- From: Sylvain Galineau <sylvaing@microsoft.com>
- Date: Fri, 15 Jul 2011 23:57:25 +0000
- To: Christoph Päper <christoph.paeper@crissov.de>, "W3C Style" <www-style@w3.org>
> -----Original Message----- > From: www-style-request@w3.org [mailto:www-style-request@w3.org] On Behalf > Of Christoph Päper > Sent: Tuesday, July 05, 2011 4:41 AM > To: W3C Style > Subject: Re: css3-fonts: should not dictate usage policy with respect to > origin > > Levantovsky, Vladimir: > > > Yet, the overwhelming majority of people have agreed there _are_ many > good reasons to have this requirement. Should their opinions also be > considered? > > Sure, and they should be rejected - actually redirected, since many of > these reasons are quite valid (others less so), but they (and the > requirement itself) should rather be moved to a more suitable, possibly > yet to be drafted specification, e.g. "Web Fonts". Leave both WOFF and CSS > alone, they are simply not the right place. The right place for what ? The right place to define requirements needed to achieve CSS3 Fonts interop is the CSS3 Fonts spec. This may be a separate concern from an architecture standpoint; but whether the font specified in the src descriptor of @font-face should load or not is certainly not a separate concern to users of the features or to its implementors. It's perfectly appropriate to define the actual mechanism elsewhere and it was never the goal to specify the details of the actual enforcement mechanism in CSS3 Fonts. It's fine to disagree with the merits of the requirement.
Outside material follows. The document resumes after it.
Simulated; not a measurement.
{"formula": "Be2GeSiP4", "space_group": "I-4", "property": "point defect", "of": {"defect": "O on P's site"}, "method": {"name": "r²SCAN supercell at one k-point, searched from several starting structures in PBEsol, corrected for its size, and set against HSE06's band edges", "program": "VASP 6.6.1, with our DFT code for the band edges and the permittivity, and pydefect 0.10.1 for the correction", "known_error": "Twenty donors' levels were 0.15 eV from measured ones on average, but the seven deeper than 0.1 eV were 0.4 off and the worst 1.4; formation energies were 0.5 eV off for Schottky and Frenkel pairs, nearly all in halides, and a like calculation of neutral oxygen vacancies was 0.8 eV off."}, "notes": ["Charges from +1 to −3 were calculated, in a supercell of 48 atoms whose images lie 9.6 Å apart. There, at one mean-value k-point, away from Γ, VASP relaxed 16 defect structures with PBEsol, and then, with r²SCAN, the best at each charge that the defect held. A relaxation stops, often at its first step in the second functional, once it is predicted to gain under 4 meV more in the first or 8 meV in the second, and that gain is counted. One that runs out of steps may have up to 50 meV left. The size correction (after Kumagai and Oba) uses a static permittivity of 10.2 to 10.6 by axis.", "O₂ is taken as no richer than at 1000 K and 1 bar, and all else is at 0 K."], "caution": "Some of these results are doubtful; see the notes after them.", "values": {"host_band_gap_eV": 1.58, "stable_charges": [1, 0, -1], "transition_levels": [{"charges": "+1/0", "above_valence_band_eV": 0.57, "below_conduction_band_eV": 1.0}, {"charges": "0/-1", "above_valence_band_eV": 1.15, "below_conduction_band_eV": 0.43}], "formation_energy_with_fermi_level_at_valence_band_top_eV": {"+1": 2.62, "0": 3.2, "-1": 4.35, "-2": 6.92}, "formation_energy_with_fermi_level_in_mid_gap_eV": 3.2, "growth_for_these_energies": {"favours_the_defect": "most", "chemical_potentials_from_elements_at_0_K_eV": {"O": -4.64, "P": 0.0}, "in_equilibrium_with": ["solid BeGeP₂ from the Materials Project", "solid BeO from the Materials Project", "solid GeP from the Materials Project"]}, "unpaired_electrons": {"+1": 0, "0": 1, "-1": 0}, "capture_of_a_carrier": {"charge_before": 1, "captures": "electron", "zero_phonon_line_eV": 1.0, "relaxation_energy_eV": 0.34, "mean_phonon_energy_meV": 35, "huang_rhys_factor": 10.0, "classical_barrier_to_nonradiative_capture_eV": 0.32, "emission_peak_if_radiative_eV": 0.66, "emission_width_at_300_K_eV": 0.34}}, "structure": {"cell": {"a": 5.152, "c": 10.293}, "sites": [["Be", "2a", 0, 0, 0], ["Be", "2c", 0, 0.5, 0.25], ["Ge", "2b", 0, 0, 0.5], ["Si", "2d", 0, 0.5, 0.75], ["P", "8g", 0.2306, 0.2437, 0.1274]], "relaxed_in": "r²SCAN", "starting_structure": "a calculated one from the Open Quantum Materials Database"}, "ground_state": {"method": "r²SCAN", "program": "our DFT code", "energy_above_hull_meV_per_atom": 0, "magnetic_order": "none"}, "notes_on_the_results": {"notes": ["Aligned by the mean electrostatic potential, HSE06's valence-band top lies 0.31 eV below r²SCAN's, and its conduction-band bottom 0.16 eV above r²SCAN's, whose gap is 1.11 eV with the supercell's settings. Unless it is said below, a deep level stays put while those edges move, so its depth changes by that edge's shift.", "At a charge of +1, it has 2 Be at 1.75 to 1.80 Å and 1 Si at 1.75 Å, where P had 2 Be at 2.17 Å, 1 Si at 2.26 Å and 1 Ge at 2.32 Å (of which 1 Ge is now 3.02 Å away), and lies 0.4 Å off the site. At a charge of 0, with one unpaired electron and 53% of the atoms' spin on one Ge, it has 1 Si at 1.74 Å and 2 Be at 1.77 Å, where P had 2 Be at 2.17 Å, 1 Si at 2.26 Å and 1 Ge at 2.32 Å (of which 1 Ge is now 2.89 Å away), and lies 0.5 Å off the site. At a charge of −1, it has 2 Be at 1.71 to 1.74 Å and 1 Si at 1.73 Å, where P had 2 Be at 2.17 Å, 1 Si at 2.26 Å and 1 Ge at 2.32 Å (of which 1 Ge is now 2.86 Å away), and lies 0.7 Å off the site.", "At a charge of +1 the defect can capture an electron from the conduction-band bottom, which frees 1.00 eV. The atoms then move, by 2.6 amu^½ Å in mass-weighted distance, and give 0.34 eV to phonons, so the emission peaks at 0.66 eV. Of that relaxation, 0.02 eV is the correction for the cell's size, mostly for the ions' polarisation beyond it. The motion and its forces are only those within the cell. By the forces that set off that motion, the phonons' mean energy is 35 meV, and so the Huang–Rhys factor is 10.0. That makes the band 0.26 eV wide at half its height in the cold, and 0.34 eV at 300 K. The two states' parabolas cross 0.32 eV up, which is the classical barrier to capture without light. Any error in HSE06's gap passes into these energies. Stiff modes rule the phonons' mean energy, so the Huang–Rhys factor is a lower bound. In our tests in GaN, this method's emission peaks were 0.15 to 0.9 eV too low.", "These numbers aren't settled, and are only for information. With the Fermi level at the valence-band top, the formation energy came out at 9.75 eV at a charge of −3.", "At a charge of −2, where it isn't stable, the last carriers may be the band's own, which only so small a cell holds near the defect. Only the nearest neighbours are listed, so longer bonds may be left out.", "The remaining notes are on the crystal's structure and ground state.", "At its size, the gap in r²SCAN is typically 20 to 40% too narrow, by our tests, and can be under half the real one."]}, "run_times": {"this_property": ["Our DFT code, r²SCAN single point (8 atoms, 75 k-points): 7 s on 4 vCPUs (AMD EPYC).", "Our DFT code, HSE06 single point with band energies (8 atoms, 128 k-points, bands at 2 k-points): 36 s on 16 vCPUs (AMD EPYC).", "Our DFT code, r²SCAN single point with band energies (8 atoms, 128 k-points, bands at 4 k-points): 7 s on 4 vCPUs (AMD EPYC).", "Our DFT code, r²SCAN DFPT Γ-point phonons, permittivity and Born charges with their ground state (8 atoms, 128 k-points, 432-point k-mesh for the density and further k-points of its own for the field's response): 24 s on 16 vCPUs (AMD EPYC).", "pydefect, finite-size charge corrections, 18 runs: 2 to 4 s each on 4 vCPUs (AMD EPYC), summing to 47 s.", "Its runs, timed or not, include those on the perfect crystal, and any on an element, but not those behind its hull of competing phases."]}}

But let's not argue it's objectionable to require same-origin in CSS3 Fonts yet perfectly OK to have another spec require CSS3 Fonts to be implemented along this requirement for the purpose of achieving conformance in 99.99% of the use-cases CSS3 Fonts is designed for. The aim is to ship interoperable web fonts implementations, not to maximize the number of normative documents defining that interoperability.